Nicole Stelle Garnett

Senior Fellow (212) 599-7000

Nicole Stelle Garnett

Nicole Stelle Garnett is a senior fellow at the Manhattan Institute who also writes regularly for City Journal. She is the author of Lost Classroom, Lost Community: Catholic Schools’ Importance in Urban America (University of Chicago Press, 2014) and Ordering the City: Land Use, Policing and the Restoration of Urban America (Yale University Press, 2009) as well as numerous articles on education policy, urban development, and land-use planning.

 

Garnett is the John P. Murphy Foundation Professor of Law at the University of Notre Dame, where she is also a fellow of the Institute for Educational Initiatives and the senior policy advisor for the Alliance for Catholic Education, a program engaged in a wide array of efforts to strengthen and sustain K-12 Catholic schools.

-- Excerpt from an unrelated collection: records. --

GaZn₅Mn₂ [Pbam, no. 55]
functional: BLYP
density of states within about 0.4 eV of the Fermi energy: 0.469 states/eV per atom
spin polarization near E_F: -18.79 %
maximum spin magnetic moment on a single atom: 2.910 μ_B

ZrNb2Si2C5 [P3m1], P3m1 order with 30% unlike pairs
functional: PBEsol
density of states within about 0.4 eV of the Fermi energy: 0.313 states/eV per atom
ΔE relative to the P3m1 ordered structure (20% unlike pairs): 22.34 meV per atom

Ir₃SiO₈ [Immm, no. 71], on the lattice of Ir3RuO8
functional: LDA
density of states within about 0.4 eV of the Fermi energy: 0.429 states/eV per atom

Co₈MoWTi₂ [P3m1, no. 156]
functional: r²SCAN
remark: doubtful
density of states within about 0.4 eV of the Fermi energy: 1.083 states/eV per atom
spin polarization near E_F: -32.51 %
maximum spin magnetic moment on a single atom: 1.651 μ_B

TaW3S3Se5 [P3m1]
functional: rev-vdW-DF2
density of states within about 0.4 eV of the Fermi energy: 0.224 states/eV per atom

Ni₂Cu₂TeO₆ [C2/m, no. 12]
functional: r²SCAN
density of states within about 0.4 eV of the Fermi energy: 0.197 states/eV per atom
spin polarization near E_F: 50.90 %
maximum spin magnetic moment on a single atom: 1.592 μ_B

Ni₂Sc₇Te₂ [Imm2, no. 44], +3% uniaxial strain along [100], other dimensions held
functional: HSE06
density of states within about 0.4 eV of the Fermi energy: 0.606 states/eV per atom
strain energy per atom: 7.960 meV per atom
uniaxial stress (tension positive): 3.794 GPa

Pt₂HfNbS₈ [C2/m, no. 12]
functional: rev-vdW-DF2
density of states within about 0.4 eV of the Fermi energy: 0.244 states/eV per atom

Al₅Ni₂PtCo₂ [P4/mmm, no. 123]
functional: mBEEF
density of states within about 0.4 eV of the Fermi energy: 0.422 states/eV per atom

Au₂Co₂Ti₃Hf [Cm, no. 8], at 15 GPa
functional: WC
density of states within about 0.4 eV of the Fermi energy: 0.839 states/eV per atom

Mn2Co3Pt4Ni3 [P2/m], +1.5% biaxial strain in the (001) plane
functional: PBEsol
density of states within about 0.4 eV of the Fermi energy: 1.301 states/eV per atom
spin polarization near E_F: -20.80 %
maximum spin magnetic moment on a single atom: 3.242 μ_B
strain energy per atom: 3.890 meV per atom
avg. in-plane stress (+ = tension): 3.418 GPa

AuBF5 [P4/n]
functional: rVV10
remark: doubtful: differences from other cells or methods may come from unequal k-meshes, smearings or other settings
density of states within about 0.4 eV of the Fermi energy: 0.198 states/eV per atom

GaAlPd₅Ca [Cmmm, no. 65]
functional: OFR2
density of states within about 0.4 eV of the Fermi energy: 0.341 states/eV per atom

ReWMoNbSe₈ [Pmm2, no. 25], +1.5% biaxial strain in the (010) plane
functional: r2SCAN+D3(BJ)
density of states within about 0.4 eV of the Fermi energy: 0.387 states/eV per atom
strain energy per atom: 5.793 meV per atom
avg. in-plane stress (+ = tension): 3.001 GPa

Pt₅Se₆Te₄ [P-3m1, no. 164]
functional: SOGGA
density of states within about 0.4 eV of the Fermi energy: 0.377 states/eV per atom

ZrPt₃TeSe₇ [P3m1, no. 156], at 1.5 GPa
functional: GFN1-xTB (tight binding)
remark: doubtful: it relaxed to a cell whose proportions differ from the given one's by over 8%
density of states within about 0.4 eV of the Fermi energy: 0.691 states/eV per atom

WVO₅ [C2/c, no. 15]
functional: HSE06
density of states within about 0.4 eV of the Fermi energy: 0.319 states/eV per atom

CrMo₂WC₄ [Imm2, no. 44], Imm2 order with 67% unlike pairs
functional: PBEsol
density of states within about 0.4 eV of the Fermi energy: 0.259 states/eV per atom
ΔE vs. Amm2 order: -0.484 meV per atom

Sn₂NbTaZrHf [C2, no. 5]
functional: HSE06
density of states within about 0.4 eV of the Fermi energy: 0.412 states/eV per atom

CrNbMo₂W₂C₆ [Cm, no. 8], -1.2% biaxial strain in the (001) plane
functional: HISS
density of states within about 0.4 eV of the Fermi energy: 0.214 states/eV per atom
strain energy per atom: 8.109 meV per atom
avg. in-plane stress (+ = tension): -10.90 GPa

InAg₂SeS₂ [Cc, no. 9], +2% biaxial strain in the (001) plane
functional: PBEsol
remark: doubtful: the average over energy may be far from the value at the Fermi level itself, and can even change the other way
density of states within about 0.4 eV of the Fermi energy: 0.461 states/eV per atom

Cu₃PtY₂La₂ [Cm, no. 8]
functional: BEEF-vdW
density of states within about 0.4 eV of the Fermi energy: 0.914 states/eV per atom

NiMnSrSi₂ [C2, no. 5], on the lattice of SrMnNiGe2
functional: HSE06
density of states within about 0.4 eV of the Fermi energy: 0.375 states/eV per atom
spin polarization near E_F: 5.57 %
maximum spin magnetic moment on a single atom: 3.633 μ_B

Ni₂TeSe₃ [R-3m, no. 166]
functional: r2SCAN+D3(BJ)
density of states within about 0.4 eV of the Fermi energy: 0.504 states/eV per atom

NiAg₉Ta₂ [P4/mmm, no. 123]
functional: PBEsol+SOC
remark: doubtful
density of states within about 0.4 eV of the Fermi energy: 1.160 states/eV per atom

Li2WF6 [P-31c]
functional: r²SCAN
remark: doubtful: the average over energy may be far from the value at the Fermi level itself, and can even change the other way
density of states within about 0.4 eV of the Fermi energy: 0.903 states/eV per atom

Pt₄HfSe₇Te₃ [P3m1, no. 156]
functional: LDA
density of states within about 0.4 eV of the Fermi energy: 0.306 states/eV per atom

GeSi₉C₂ [P3m1, no. 156]
functional: HSE06
density of states within about 0.4 eV of the Fermi energy: 0.067 states/eV per atom

Pt₂Sn₂TaTe₁₀ [C2/m, no. 12]
functional: rev-vdW-DF2
density of states within about 0.4 eV of the Fermi energy: 0.517 states/eV per atom

Ni₇Pt₅ [Cm, no. 8]
functional: PBEsol
density of states within about 0.4 eV of the Fermi energy: 1.540 states/eV per atom
spin polarization near E_F: -40.57 %
maximum spin magnetic moment on a single atom: 0.725 μ_B

Cu₂Ag₂O₃ [I4₁/amd, no. 141]
functional: PBEsol
remark: doubtful
density of states within about 0.4 eV of the Fermi energy: 0.438 states/eV per atom
maximum spin magnetic moment on a single atom: 0.090 μ_B

Tl₄SiC₄ [P6₃mc, no. 186]
functional: LAK
density of states within about 0.4 eV of the Fermi energy: 0.167 states/eV per atom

In 2024, she was elected to the American Law Institute.

 

Prior to joining the faculty at Notre Dame in 1999, Garnett served as a law clerk for Associate Justice Clarence Thomas of the Supreme Court of the United States and Judge Morris S. Arnold of the U.S. Court of Appeals for the Eighth Circuit. She also practiced law at the Institute for Justice, a non-profit public-interest law firm in Washington, D.C., where she helped to defend the inclusion of faith-based schools in private-school choice programs. She received her B.A. in Political Science, with distinction, from Stanford University and her J.D. from Yale Law School.